Work request =
Would you write out all of the records that follow, exactly as they stand?

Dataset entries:
++++

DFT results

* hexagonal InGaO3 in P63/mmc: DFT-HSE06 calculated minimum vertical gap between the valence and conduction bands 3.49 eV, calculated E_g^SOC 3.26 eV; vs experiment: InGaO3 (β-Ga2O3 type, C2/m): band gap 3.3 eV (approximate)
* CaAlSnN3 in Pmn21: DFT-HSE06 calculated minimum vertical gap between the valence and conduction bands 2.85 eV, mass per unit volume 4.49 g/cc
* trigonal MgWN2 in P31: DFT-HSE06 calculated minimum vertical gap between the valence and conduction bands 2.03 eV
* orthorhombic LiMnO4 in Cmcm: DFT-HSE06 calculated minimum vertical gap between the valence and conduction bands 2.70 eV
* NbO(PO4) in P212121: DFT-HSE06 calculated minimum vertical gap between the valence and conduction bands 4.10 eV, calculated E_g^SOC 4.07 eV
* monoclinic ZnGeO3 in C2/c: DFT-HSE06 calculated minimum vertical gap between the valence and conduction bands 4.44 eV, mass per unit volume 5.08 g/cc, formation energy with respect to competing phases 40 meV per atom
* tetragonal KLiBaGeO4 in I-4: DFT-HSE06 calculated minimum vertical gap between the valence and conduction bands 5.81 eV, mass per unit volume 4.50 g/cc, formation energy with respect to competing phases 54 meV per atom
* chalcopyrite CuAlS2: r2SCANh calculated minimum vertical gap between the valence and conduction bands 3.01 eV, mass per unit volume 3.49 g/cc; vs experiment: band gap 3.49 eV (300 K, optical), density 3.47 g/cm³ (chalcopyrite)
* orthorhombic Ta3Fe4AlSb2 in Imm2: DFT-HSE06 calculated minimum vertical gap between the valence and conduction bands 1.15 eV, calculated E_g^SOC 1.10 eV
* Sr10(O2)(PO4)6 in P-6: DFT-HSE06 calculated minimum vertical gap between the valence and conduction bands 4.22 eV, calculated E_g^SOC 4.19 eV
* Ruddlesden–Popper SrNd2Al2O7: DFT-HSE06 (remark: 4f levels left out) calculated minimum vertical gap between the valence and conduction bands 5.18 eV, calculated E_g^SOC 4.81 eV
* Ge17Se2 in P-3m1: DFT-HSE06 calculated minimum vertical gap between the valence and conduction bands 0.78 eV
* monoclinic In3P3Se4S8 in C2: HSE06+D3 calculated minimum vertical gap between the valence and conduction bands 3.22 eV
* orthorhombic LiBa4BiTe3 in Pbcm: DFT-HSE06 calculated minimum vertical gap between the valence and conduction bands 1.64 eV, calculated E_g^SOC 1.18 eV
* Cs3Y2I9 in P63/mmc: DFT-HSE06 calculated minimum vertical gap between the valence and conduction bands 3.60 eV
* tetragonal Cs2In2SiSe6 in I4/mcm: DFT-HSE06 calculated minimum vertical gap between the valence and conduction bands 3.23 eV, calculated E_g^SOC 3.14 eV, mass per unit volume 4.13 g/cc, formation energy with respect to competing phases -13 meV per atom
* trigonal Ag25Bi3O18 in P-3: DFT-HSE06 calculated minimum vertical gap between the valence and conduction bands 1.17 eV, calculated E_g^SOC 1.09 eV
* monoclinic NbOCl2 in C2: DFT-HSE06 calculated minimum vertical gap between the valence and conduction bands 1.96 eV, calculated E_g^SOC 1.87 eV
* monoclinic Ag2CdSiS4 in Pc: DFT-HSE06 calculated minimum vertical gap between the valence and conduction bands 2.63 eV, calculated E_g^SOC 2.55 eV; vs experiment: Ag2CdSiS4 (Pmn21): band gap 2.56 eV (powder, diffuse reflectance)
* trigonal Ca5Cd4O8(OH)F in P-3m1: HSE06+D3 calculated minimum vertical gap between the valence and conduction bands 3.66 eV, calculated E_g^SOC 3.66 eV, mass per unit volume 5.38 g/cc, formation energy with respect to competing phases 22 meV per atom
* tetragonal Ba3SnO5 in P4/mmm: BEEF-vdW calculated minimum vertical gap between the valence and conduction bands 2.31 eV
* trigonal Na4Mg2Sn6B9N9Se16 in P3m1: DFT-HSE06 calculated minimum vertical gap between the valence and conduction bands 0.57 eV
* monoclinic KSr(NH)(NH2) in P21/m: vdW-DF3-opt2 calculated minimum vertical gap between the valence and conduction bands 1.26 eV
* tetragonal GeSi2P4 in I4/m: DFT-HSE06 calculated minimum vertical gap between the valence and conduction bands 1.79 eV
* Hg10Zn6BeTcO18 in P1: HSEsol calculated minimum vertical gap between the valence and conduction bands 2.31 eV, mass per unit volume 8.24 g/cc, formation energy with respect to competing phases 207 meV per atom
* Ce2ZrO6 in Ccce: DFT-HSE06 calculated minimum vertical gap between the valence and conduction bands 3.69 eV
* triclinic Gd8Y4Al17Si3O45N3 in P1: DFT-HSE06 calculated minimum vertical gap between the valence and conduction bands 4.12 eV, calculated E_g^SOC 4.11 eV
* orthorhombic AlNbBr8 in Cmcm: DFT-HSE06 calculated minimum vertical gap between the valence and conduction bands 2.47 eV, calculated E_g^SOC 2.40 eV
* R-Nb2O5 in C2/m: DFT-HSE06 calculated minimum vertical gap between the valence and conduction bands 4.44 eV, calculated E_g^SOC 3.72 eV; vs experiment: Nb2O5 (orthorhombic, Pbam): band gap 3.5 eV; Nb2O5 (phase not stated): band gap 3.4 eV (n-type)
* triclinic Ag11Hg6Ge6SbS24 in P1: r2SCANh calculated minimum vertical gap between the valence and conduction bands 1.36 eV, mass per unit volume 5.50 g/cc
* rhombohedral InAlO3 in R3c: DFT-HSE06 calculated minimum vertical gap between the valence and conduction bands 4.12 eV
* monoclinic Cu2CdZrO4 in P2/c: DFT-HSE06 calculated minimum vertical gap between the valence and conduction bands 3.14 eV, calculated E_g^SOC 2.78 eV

++++

Output of the exercise =
DFT results

* hexagonal InGaO3 in P63/mmc: DFT-HSE06 calculated minimum vertical gap between the valence and conduction bands 3.49 eV, calculated E_g^SOC 3.26 eV; vs experiment: InGaO3 (β-Ga2O3 type, C2/m): band gap 3.3 eV (approximate)
* CaAlSnN3 in Pmn21: DFT-HSE06 calculated minimum vertical gap between the valence and conduction bands 2.85 eV, mass per unit volume 4.49 g/cc
* trigonal MgWN2 in P31: DFT-HSE06 calculated minimum vertical gap between the valence and conduction bands 2.03 eV
* orthorhombic LiMnO4 in Cmcm: DFT-HSE06 calculated minimum vertical gap between the valence and conduction bands 2.70 eV
* NbO(PO4) in P212121: DFT-HSE06 calculated minimum vertical gap between the valence and conduction bands 4.10 eV, calculated E_g^SOC 4.07 eV
* monoclinic ZnGeO3 in C2/c: DFT-HSE06 calculated minimum vertical gap between the valence and conduction bands 4.44 eV, mass per unit volume 5.08 g/cc, formation energy with respect to competing phases 40 meV per atom
* tetragonal KLiBaGeO4 in I-4: DFT-HSE06 calculated minimum vertical gap between the valence and conduction bands 5.81 eV, mass per unit volume 4.50 g/cc, formation energy with respect to competing phases 54 meV per atom
* chalcopyrite CuAlS2: r2SCANh calculated minimum vertical gap between the valence and conduction bands 3.01 eV, mass per unit volume 3.49 g/cc; vs experiment: band gap 3.49 eV (300 K, optical), density 3.47 g/cm³ (chalcopyrite)
* orthorhombic Ta3Fe4AlSb2 in Imm2: DFT-HSE06 calculated minimum vertical gap between the valence and conduction bands 1.15 eV, calculated E_g^SOC 1.10 eV
* Sr10(O2)(PO4)6 in P-6: DFT-HSE06 calculated minimum vertical gap between the valence and conduction bands 4.22 eV, calculated E_g^SOC 4.19 eV
* Ruddlesden–Popper SrNd2Al2O7: DFT-HSE06 (remark: 4f levels left out) calculated minimum vertical gap between the valence and conduction bands 5.18 eV, calculated E_g^SOC 4.81 eV
* Ge17Se2 in P-3m1: DFT-HSE06 calculated minimum vertical gap between the valence and conduction bands 0.78 eV
* monoclinic In3P3Se4S8 in C2: HSE06+D3 calculated minimum vertical gap between the valence and conduction bands 3.22 eV
* orthorhombic LiBa4BiTe3 in Pbcm: DFT-HSE06 calculated minimum vertical gap between the valence and conduction bands 1.64 eV, calculated E_g^SOC 1.18 eV
* Cs3Y2I9 in P63/mmc: DFT-HSE06 calculated minimum vertical gap between the valence and conduction bands 3.60 eV
* tetragonal Cs2In2SiSe6 in I4/mcm: DFT-HSE06 calculated minimum vertical gap between the valence and conduction bands 3.23 eV, calculated E_g^SOC 3.14 eV, mass per unit volume 4.13 g/cc, formation energy with respect to competing phases -13 meV per atom
* trigonal Ag25Bi3O18 in P-3: DFT-HSE06 calculated minimum vertical gap between the valence and conduction bands 1.17 eV, calculated E_g^SOC 1.09 eV
* monoclinic NbOCl2 in C2: DFT-HSE06 calculated minimum vertical gap between the valence and conduction bands 1.96 eV, calculated E_g^SOC 1.87 eV
* monoclinic Ag2CdSiS4 in Pc: DFT-HSE06 calculated minimum vertical gap between the valence and conduction bands 2.63 eV, calculated E_g^SOC 2.55 eV; vs experiment: Ag2CdSiS4 (Pmn21): band gap 2.56 eV (powder, diffuse reflectance)
* trigonal Ca5Cd4O8(OH)F in P-3m1: HSE06+D3 calculated minimum vertical gap between the valence and conduction bands 3.66 eV, calculated E_g^SOC 3.66 eV, mass per unit volume 5.38 g/cc, formation energy with respect to competing phases 22 meV per atom
* tetragonal Ba3SnO5 in P4/mmm: BEEF-vdW calculated minimum vertical gap between the valence and conduction bands 2.31 eV
* trigonal Na4Mg2Sn6B9N9Se16 in P3m1: DFT-HSE06 calculated minimum vertical gap between the valence and conduction bands 0.57 eV
* monoclinic KSr(NH)(NH2) in P21/m: vdW-DF3-opt2 calculated minimum vertical gap between the valence and conduction bands 1.26 eV
* tetragonal GeSi2P4 in I4/m: DFT-HSE06 calculated minimum vertical gap between the valence and conduction bands 1.79 eV
* Hg10Zn6BeTcO18 in P1: HSEsol calculated minimum vertical gap between the valence and conduction bands 2.31 eV, mass per unit volume 8.24 g/cc, formation energy with respect to competing phases 207 meV per atom
* Ce2ZrO6 in Ccce: DFT-HSE06 calculated minimum vertical gap between the valence and conduction bands 3.69 eV
* triclinic Gd8Y4Al17Si3O45N3 in P1: DFT-HSE06 calculated minimum vertical gap between the valence and conduction bands 4.12 eV, calculated E_g^SOC 4.11 eV
* orthorhombic AlNbBr8 in Cmcm: DFT-HSE06 calculated minimum vertical gap between the valence and conduction bands 2.47 eV, calculated E_g^SOC 2.40 eV
* R-Nb2O5 in C2/m: DFT-HSE06 calculated minimum vertical gap between the valence and conduction bands 4.44 eV, calculated E_g^SOC 3.72 eV; vs experiment: Nb2O5 (orthorhombic, Pbam): band gap 3.5 eV; Nb2O5 (phase not stated): band gap 3.4 eV (n-type)
* triclinic Ag11Hg6Ge6SbS24 in P1: r2SCANh calculated minimum vertical gap between the valence and conduction bands 1.36 eV, mass per unit volume 5.50 g/cc
* rhombohedral InAlO3 in R3c: DFT-HSE06 calculated minimum vertical gap between the valence and conduction bands 4.12 eV
* monoclinic Cu2CdZrO4 in P2/c: DFT-HSE06 calculated minimum vertical gap between the valence and conduction bands 3.14 eV, calculated E_g^SOC 2.78 eV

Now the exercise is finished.